“The Wild Brig of Bracklinn”
Originally posted by Callander Heritage Society. Reposted with permission.
The bridge over the Kelty at Bracklinn originally consisted of two logs covered with some branches which were overlaid with turf. It stretched over the chasm, and rested on two projecting rocks, whose towering tops are about 100 feet above the bottom of the narrow, deep and rugged glen, in which the water flows. The people of the adjacent farms, from the mere force of habit, passed this bridge with little emotion, even while the spray, in a high wind, wet their clothes; and yet the very act of looking down, when there was a flood in the water, must appeal to a stranger, unless his nerves be uncommonly strong, by reason of the altitude of his situation, the deepness and narrowness of the raving, the windings of the glen, the gloomy precipices around him, the blackness of the pools below, the succession and roaring of the different falls.

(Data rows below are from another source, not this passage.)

GaAs0.625Sb0.375/In0.9375Ga0.0625As0.3125P0.6875 heterojunction on In0.875Al0.125As(001); ML-HSE06 with spin–orbit coupling (remark: this method failed a lab check); VBO (first layer − the second layer) 0.6 eV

At the ML-r2SCAN+rVV10 level, Ag4TiSe4 [I-42m] shows an estimated bandgap energy of 1.31 eV.

At the ML-DFT (r2SCAN) level, the (1 0 0) surface plane of monoclinic C4Sc5Ti [No. 12] shows a workfunction of 3.36 eV.

According to ML-r2SCAN with HSE06 band edges, Sc3Si5 on top of 4H-SiC(000-1) (remark: this method failed a lab check) has an n-type barrier height of 1.15 eV.

According to ML-DFT (r2SCAN), the (10-10) surface plane of hexagonal Cu9Mn3Sb7Sc2 [No. 174] has a surface energy γ of 0.65 J m-2.

At the ML-DFT (r2SCAN) level, monoclinic AuPtY2 [No. 11] shows a compression modulus of 100 GPa.

At the ML-DFT (r2SCAN) level, Hf5Zr6Sn9O40 [P21] shows an enthalpy of formation of -2.88 eV per atom.

At the ML-DFT (r2SCAN) level, Ba2La2O5 [C2/m] shows an effective mass of electrons of 0.80 m₀.

At the ML-r2SCAN with HSE06 band edges level, a Ge-on-N substitution (Ge_N) in hexagonal magnesium cyanamide [No. 194] (under the most favorable growth conditions for the defect) (remark: further charges may be stable) shows a midgap formation energy of 6.39 eV.

At the ML-r2SCAN with hybrid band edges level, Y0.6Sc0.4O1.29N0.14/4H-SiC (remark: a learned potential made the glass; this method failed a lab check) shows a conduction band discontinuity (barrier for electrons) of 0.17 eV.

According to ML-r2SCAN+rVV10, tetragonal GeHgSe4Tl2 [No. 121] has an effective mass of electrons of 0.40 m₀.

According to ML-r2SCAN with HSE06's shift, amorphous Si44Mo43P13 oxide (remark: a learned potential made the glass; this method failed a lab check) has an estimated E_g (Tauc) of 4.20 eV.

According to ML-r2SCAN+rVV10, the (0 1 1) surface plane of triclinic F5NS2Si [No. 2] has a surface energy γ of 0.17 J m-2.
Properties predicted by machine learning for real and hypothetical materials

Ge₃Se₄Sr (P31m) / ML-r2SCAN+rVV10 / bulk over shear modulus 1.75
AgAsCaO₄ (P2₁/c), Si substitutional on As / ML-r2SCAN, against HSE06's band edges / defect's deepest level, from the nearer band edge 1.05 eV
Be₅Ca₇O₂₈Si₈ (P1) / ML-r2SCAN, of the electrons alone, at long wavelengths / birefringence 0.015
BaSi2-type barium digermanide / ML-r2SCAN shifted to the HSE06 gap / onset of direct absorption at 1 per μm 1.27 eV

Estimates, from a fitted model

For each compound: ML-estimated elastic constant C44 [GPa]; ML-estimated bulk modulus [GPa]; ML-estimated shear modulus [GPa]
Se2C (Fm-3m, cubic) is 2.1 5.5 2.79
lead magnesium niobium oxide (PbMg0.31Nb0.69O3) is 66 102 54
intermetallic MnIn8Y2 is 30 64 30.4
S7Sn2Tb2 (Fd-3m, cubic) is 40 76 36.5
lanthanum germanide (LaGe3) is 42 67 37.8
intermetallic Ho0.97Dy0.03 is 26 41.4 26.5
cesium bismuth chloride (Cs2BiCl5) is 6.8 12.1 6.9
Cr0.9Co0.1 is 110 188 106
Estimates, from a fitted model

For each compound: ML-estimated shear modulus [GPa]; ML-estimated melting temperature T_m [K]; ML-estimated bulk modulus [GPa]; ML-estimated formation enthalpy [eV/atom]
Ba0.92Ni4Sb7.05Sn4.95 = 44.4 1070 84 -0.31
PrMo6O8 = 74 1882 168 -1.96
O3SmTm = 77 2475 154 -3.87
Cd3In2 = 9.8 458 46.7 -0.03
VBSb (Cmcm) = 86 1723 126 -0.33
Zn2.43Fe0.47Sr0.12Al1.8612Ga0.1188Si3O12 = 86 1666 179 -2.84
Tb0.63Yb0.07Dy0.02Sc0.25VIn0.03O4 = 49.2 1940 132 -3.12
AgCdInSe3 = 13.9 1170 47.2 -0.55
Zn0.97Co0.007Mg0.007Fe0.01Ca0.006CO3 = 52 1137 129 -1.69
cubic Ca0.12Mn0.486Al1.98Zn1.944Fe0.47Si3O12 (Ia-3d, #230) = 94 1672 190 -2.87
Ce3Mn8Sn8 = 41.5 1332 65 -0.36
NaNdO2 = 49.1 2110 85 -2.97
GeTe2Zn = 18.2 952 32.0 -0.32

It was this alpine quality of an insubstantial wooden bridge above the roaring falls that caught the imagination of Sir Walter Scott. He frequently stayed at Cambusmore where he began to compose The Lady of the Lake. In the poem, his memorable epithet, he describes a brave Rodrick Dhu as a young man who rode his horse at full gallop across this rustic bridge, “wild as Bracklinn’s thundering wave” helping to popularise the falls following its publication in 1810. In the years that followed, tourism boomed and the falls was a popular destination for many romantic couples.
A wedding party ended in tragedy when a bridesmaid slipped and fell, her dress entangling the groom who also fell to his death. In the year 1844 a young man and woman, frolicking on this bridge, also fell from it into the abyss. The falls has a dark past. Many have died here, yet the falls continued attracting visitors. Queen Victoria herself made the trek to see them in the 1870s. For this occasion an ornate Victorian cast iron bridge was commissioned. This bridge lasted for several years before it was replaced by a wooden bridge. How many bridges over the years spanned the gorge here no one is quite sure. However in 1974 another iron bridge bridge replaced the old bridge. This bridge was seen in 1975 in the filming of the British comedy, Monty Python and the Holy Grail. This bridge lasted until August 2004 when the bridge was washed away by flash flooding.
In October 2010, a new, 20-tonne wood-and-copper footbridge, spanning 20m across the very deep gorge, was hauled into place by hand because the location made it impossible to use a crane. The overall project cost £110,000. In July 2011, the new bridge won an award at the International Footbridge Awards. However, all was not well. An inspection of the bridge was carried out by engineer in the summer of 2021. Evidence of serious rot and decay within all parts of the timber structure was recorded and following detailed consideration of the options, a decision was taken to demolish the timber structure on 29 Jul 2022. A new bridge has been commissioned and we look forward to seeing this work in progress and hopefully open to the public again in 2023-2024.
The name Bracklinn comes from a combination of the Gaelic ‘breac’, meaning “speckled,” a reference to the colour of the water which passes through peat before tumbling down the cascades. The name ends in ‘linn’, which means “a pool.” Thus, Bracklinn means “a speckled or white foaming pool.”